- **Aim of the task**
Show each line of the entries below in which the word "MACE" appears.

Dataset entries

——

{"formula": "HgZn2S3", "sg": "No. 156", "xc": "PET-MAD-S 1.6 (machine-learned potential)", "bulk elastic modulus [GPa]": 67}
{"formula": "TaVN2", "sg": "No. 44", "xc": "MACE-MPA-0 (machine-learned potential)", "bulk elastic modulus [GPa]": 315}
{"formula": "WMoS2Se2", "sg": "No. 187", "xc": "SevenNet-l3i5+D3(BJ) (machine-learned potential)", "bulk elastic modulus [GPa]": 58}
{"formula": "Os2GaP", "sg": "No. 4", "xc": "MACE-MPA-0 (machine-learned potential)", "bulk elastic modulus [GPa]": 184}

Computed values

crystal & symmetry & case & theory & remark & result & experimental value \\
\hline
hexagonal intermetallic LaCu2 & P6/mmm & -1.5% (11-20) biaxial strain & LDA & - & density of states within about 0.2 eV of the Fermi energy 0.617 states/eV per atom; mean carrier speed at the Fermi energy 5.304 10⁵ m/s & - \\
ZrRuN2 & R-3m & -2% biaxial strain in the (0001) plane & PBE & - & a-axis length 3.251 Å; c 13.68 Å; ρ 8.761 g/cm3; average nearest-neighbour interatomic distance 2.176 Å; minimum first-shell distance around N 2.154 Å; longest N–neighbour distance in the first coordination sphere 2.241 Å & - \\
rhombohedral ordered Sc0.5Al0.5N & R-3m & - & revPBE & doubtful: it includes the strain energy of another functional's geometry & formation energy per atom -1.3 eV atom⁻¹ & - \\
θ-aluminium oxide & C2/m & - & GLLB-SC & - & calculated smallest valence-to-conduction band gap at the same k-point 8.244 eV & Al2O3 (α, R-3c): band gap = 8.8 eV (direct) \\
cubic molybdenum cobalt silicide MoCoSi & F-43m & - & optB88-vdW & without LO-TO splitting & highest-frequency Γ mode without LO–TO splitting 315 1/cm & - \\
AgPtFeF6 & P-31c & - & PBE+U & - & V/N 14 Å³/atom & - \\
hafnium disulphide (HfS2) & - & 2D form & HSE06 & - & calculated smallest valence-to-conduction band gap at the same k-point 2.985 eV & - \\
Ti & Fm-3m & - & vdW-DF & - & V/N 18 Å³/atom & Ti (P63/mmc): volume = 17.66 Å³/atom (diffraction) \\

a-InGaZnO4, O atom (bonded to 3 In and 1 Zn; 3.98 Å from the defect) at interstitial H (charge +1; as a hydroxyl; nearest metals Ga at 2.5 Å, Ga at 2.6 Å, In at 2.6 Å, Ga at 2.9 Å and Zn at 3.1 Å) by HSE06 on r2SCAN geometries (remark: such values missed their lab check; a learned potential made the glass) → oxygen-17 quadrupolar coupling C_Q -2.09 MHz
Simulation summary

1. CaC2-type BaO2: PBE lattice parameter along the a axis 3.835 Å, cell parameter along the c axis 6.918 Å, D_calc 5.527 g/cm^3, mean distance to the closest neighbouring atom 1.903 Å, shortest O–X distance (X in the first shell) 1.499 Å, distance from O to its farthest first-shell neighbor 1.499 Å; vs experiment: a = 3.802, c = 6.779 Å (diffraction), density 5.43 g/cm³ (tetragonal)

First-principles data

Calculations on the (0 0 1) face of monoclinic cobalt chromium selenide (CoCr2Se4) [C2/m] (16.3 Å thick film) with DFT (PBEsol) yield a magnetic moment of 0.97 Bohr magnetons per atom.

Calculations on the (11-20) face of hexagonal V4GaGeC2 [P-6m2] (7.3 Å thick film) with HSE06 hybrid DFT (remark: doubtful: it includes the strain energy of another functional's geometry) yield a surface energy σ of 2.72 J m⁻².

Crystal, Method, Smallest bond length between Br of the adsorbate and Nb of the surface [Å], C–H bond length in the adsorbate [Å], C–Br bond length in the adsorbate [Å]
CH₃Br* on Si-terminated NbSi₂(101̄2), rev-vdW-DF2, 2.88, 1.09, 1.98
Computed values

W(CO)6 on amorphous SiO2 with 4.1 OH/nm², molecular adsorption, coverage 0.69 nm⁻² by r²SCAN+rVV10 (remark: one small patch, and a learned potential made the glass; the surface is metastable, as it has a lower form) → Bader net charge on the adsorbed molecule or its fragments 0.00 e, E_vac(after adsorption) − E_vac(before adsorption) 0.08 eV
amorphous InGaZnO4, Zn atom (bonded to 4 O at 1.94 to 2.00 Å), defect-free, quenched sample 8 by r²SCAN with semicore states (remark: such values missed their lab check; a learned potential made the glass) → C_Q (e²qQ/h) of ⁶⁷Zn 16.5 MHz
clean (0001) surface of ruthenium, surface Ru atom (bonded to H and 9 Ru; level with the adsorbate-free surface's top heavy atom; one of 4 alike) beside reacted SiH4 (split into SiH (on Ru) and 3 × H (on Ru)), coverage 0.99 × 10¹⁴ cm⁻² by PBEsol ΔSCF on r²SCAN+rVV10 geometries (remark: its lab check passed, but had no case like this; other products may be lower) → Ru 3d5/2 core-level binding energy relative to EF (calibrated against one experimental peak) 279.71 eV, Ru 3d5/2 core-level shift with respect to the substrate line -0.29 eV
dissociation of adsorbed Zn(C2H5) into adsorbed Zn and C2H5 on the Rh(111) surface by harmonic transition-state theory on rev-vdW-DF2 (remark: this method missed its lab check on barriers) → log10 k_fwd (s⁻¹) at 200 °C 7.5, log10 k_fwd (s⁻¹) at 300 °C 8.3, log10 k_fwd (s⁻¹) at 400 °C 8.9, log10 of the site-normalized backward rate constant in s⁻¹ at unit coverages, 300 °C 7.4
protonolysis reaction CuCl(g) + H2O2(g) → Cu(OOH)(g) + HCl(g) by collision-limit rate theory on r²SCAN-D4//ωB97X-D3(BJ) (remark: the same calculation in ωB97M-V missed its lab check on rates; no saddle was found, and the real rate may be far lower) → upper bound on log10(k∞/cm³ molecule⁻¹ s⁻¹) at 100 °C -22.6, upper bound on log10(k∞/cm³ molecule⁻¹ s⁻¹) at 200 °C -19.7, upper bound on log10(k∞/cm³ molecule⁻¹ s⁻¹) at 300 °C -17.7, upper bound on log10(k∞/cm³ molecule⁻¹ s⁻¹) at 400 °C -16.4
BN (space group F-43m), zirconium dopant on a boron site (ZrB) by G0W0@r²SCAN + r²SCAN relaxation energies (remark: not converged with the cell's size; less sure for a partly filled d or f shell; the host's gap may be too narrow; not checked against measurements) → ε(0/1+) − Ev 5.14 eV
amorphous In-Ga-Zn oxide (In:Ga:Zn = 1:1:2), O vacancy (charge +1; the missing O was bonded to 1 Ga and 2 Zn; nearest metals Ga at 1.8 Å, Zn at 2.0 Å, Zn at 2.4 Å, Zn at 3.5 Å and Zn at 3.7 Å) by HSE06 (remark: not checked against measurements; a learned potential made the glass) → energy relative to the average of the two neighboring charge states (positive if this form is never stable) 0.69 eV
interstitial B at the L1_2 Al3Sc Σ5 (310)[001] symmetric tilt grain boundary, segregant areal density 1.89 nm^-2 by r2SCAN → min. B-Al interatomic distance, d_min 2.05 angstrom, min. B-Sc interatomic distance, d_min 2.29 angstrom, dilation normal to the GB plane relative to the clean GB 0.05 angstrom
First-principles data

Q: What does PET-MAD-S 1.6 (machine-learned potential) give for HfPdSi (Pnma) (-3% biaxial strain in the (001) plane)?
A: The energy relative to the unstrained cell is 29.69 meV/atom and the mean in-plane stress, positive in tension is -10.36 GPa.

——

- **Output**
{"formula": "TaVN2", "sg": "No. 44", "xc": "MACE-MPA-0 (machine-learned potential)", "bulk elastic modulus [GPa]": 315}
{"formula": "Os2GaP", "sg": "No. 4", "xc": "MACE-MPA-0 (machine-learned potential)", "bulk elastic modulus [GPa]": 184}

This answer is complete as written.